Strong lenses also act as natural magnifying glasses for the lensed sources. That gives astronomers a clearer look at distant galaxies than direct imaging alone can provide, especially when the lensing geometry boosts surface brightness and effective resolution.

Infographic illustrating gravitational lensing and Einstein rings. Credit: ESA
Infographic illustrating gravitational lensing and Einstein rings. Click image to enlarge. Credit: ESA

Why this case matters

Low redshift lenses are uncommon, so a bright, complete ring around a nearby galaxy is a valuable laboratory. The small Einstein radius samples the inner region of the lens where stars dominate the mass budget.

Only a handful of comparably nearby systems have allowed similarly tight tests of stellar mass and orbital structure in the central kiloparsecs.

Classic examples include the lens 2237+0305 at z ≈ 0.039, known as the “Einstein Cross,” which has long anchored studies of galaxy center mass profiles.

NGC 6505 adds a cleaner geometry to that toolbox. The high quality Euclid imaging enables a detailed subtraction of the galaxy’s own light and a careful reconstruction of the lensed arcs.

With those pieces in place, the team could compare dynamical measurements to the mass implied by the ring and check for consistency. That cross check is essential when testing how mass is partitioned between stars and dark matter in galaxy cores.

A window on dark matter and stars

The analysis measures a central velocity dispersion of 303 ± 15 kilometers per second and combines it with the ring size to infer the enclosed mass.

Modeling points to a dark matter fraction of about 11 percent inside the Einstein radius, modest for that inner region but supported by the data.

Those constraints translate into a statement about the stellar initial mass function (IMF) in the galaxy’s center.

The team reports an IMF mismatch parameter of 1.26 with narrow uncertainties, indicating a heavier mix of low mass stars than a Chabrier IMF, but lighter than a Salpeter case in the same region.

That result aligns with emerging evidence that many massive ellipticals have bottom heavy IMFs in their inner parts, with gradients toward more Milky Way-like IMFs at larger radii.

It also highlights how nearby strong lenses sharpen those inferences by focusing on a small, well defined aperture in the galaxy center.

The geometry here even reveals subtle departures from perfect ellipticity in the total mass distribution. The preferred models include mild “boxiness,” echoing features seen in the starlight and hinting at close ties between light and mass within the ring.

What comes next for Euclid

Euclid is built to map more than a third of the sky and observe billions of galaxies out to roughly 10 billion light years, a scope that will flood lensing studies with statistics and rare gems alike.

The survey formally began routine science on February 14, 2024, and will run for about six years.

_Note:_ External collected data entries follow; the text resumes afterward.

Calculated properties

| Formula | Symmetry | measured | Theory | Average volume per atom [Å³ per atom] |
|---|---|---|---|---|
| GePdTi | #189 | volume = 15.52 Å³/atom (293 K, diffraction) | r2SCAN | 16 |
| CrFe$_{2}$Mn$_{5}$ | #139 | - | r2SCAN | 13 |
| Pd$_{7}$S$_{4}$ | #18 | - | r2SCAN | 16 |
| Eu4As2O | I4/mmm | volume = 26.57 Å³/atom (diffraction) | r2SCAN+rVV10 | 25 |
| Na$_{3}$Pa$_{2}$PuTe$_{6}$ | #12 | - | r2SCAN+rVV10 | 32 |
| Ba$_{8}$CaO$_{24}$Sr$_{3}$W$_{4}$ | #2 | - | r2SCAN | 16 |
| AgMnPSr | #129 | - | r2SCAN | 22 |
| C$_{18}$H$_{14}$N$_{4}$ | #2 | volume = 9.94 Å³/atom (100 K, diffraction) | r2SCAN+rVV10 | 10 |
| Al$_{3}$Ce$_{2}$Re | #194 | - | r2SCAN | 20 |
| In$_{17}$Sr$_{2}$ | #166 | - | r2SCAN | 28 |
| Pd$_{3}$Ta$_{2}$ | #139 | - | r2SCAN | 16 |
| Ag$_{2}$Cs$_{2}$S$_{4}$Zr | #21 | - | r2SCAN+rVV10 | 29 |
| F$_{6}$MgNa$_{4}$ | #167 | - | r2SCAN | 12 |
| GaHf$_{4}$Ni | #97 | - | r2SCAN | 19 |
| Y3SiS2 | P-3m1 | - | r2SCAN | 23 |
| Ag$_{2}$AuIn | #119 | - | r2SCAN | 18 |
| C3H5NO3 | P21/c | volume = 9.04 Å³/atom (105 K, diffraction) | r2SCAN+rVV10 | 8 |
| AuGd$_{2}$LaMg$_{3}$Pd$_{2}$ | #38 | - | r2SCAN | 23 |
| F$_{6}$K$_{2}$Pa | #136 | - | r2SCAN | 21 |
| Cl$_{4}$HgSn | #15 | - | r2SCAN+rVV10 | 28 |
| HfK$_{2}$S$_{6}$U$_{2}$ | #12 | - | r2SCAN+rVV10 | 27 |
| Sr2MgPd4As3 | P-4m2 | - | r2SCAN | 20 |
| H$_{6}$Na$_{2}$Si | #225 | - | r2SCAN | 10 |
| Cd$_{2}$Cs$_{2}$SSe$_{2}$ | #12 | - | r2SCAN+rVV10 | 33 |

Forecasts suggest Euclid alone should uncover on the order of one hundred thousand reliable strong galaxy galaxy lenses, turning what used to be small samples into population studies.

That scale opens the door to percent level constraints on cosmological parameters when lensing is combined with other probes, as well as systematic tests of how dark energy influences growth of structure.

Finds like the NGC 6505 ring preview that future. They show Euclid can deliver exquisite detail on nearby systems while scanning the deep universe for the weak lensing signatures it was designed to measure.

The work was led by Conor M. O’Riordan of the Max Planck Institute for Astrophysics (MPA), with critical involvement from Euclid Archive Scientist Bruno Altieri at the European Space Agency and Euclid Project Scientist Valeria Pettorino at ESA. Their combined efforts turned routine instrument checks into a discovery.

The study is published in Astronomy & Astrophysics.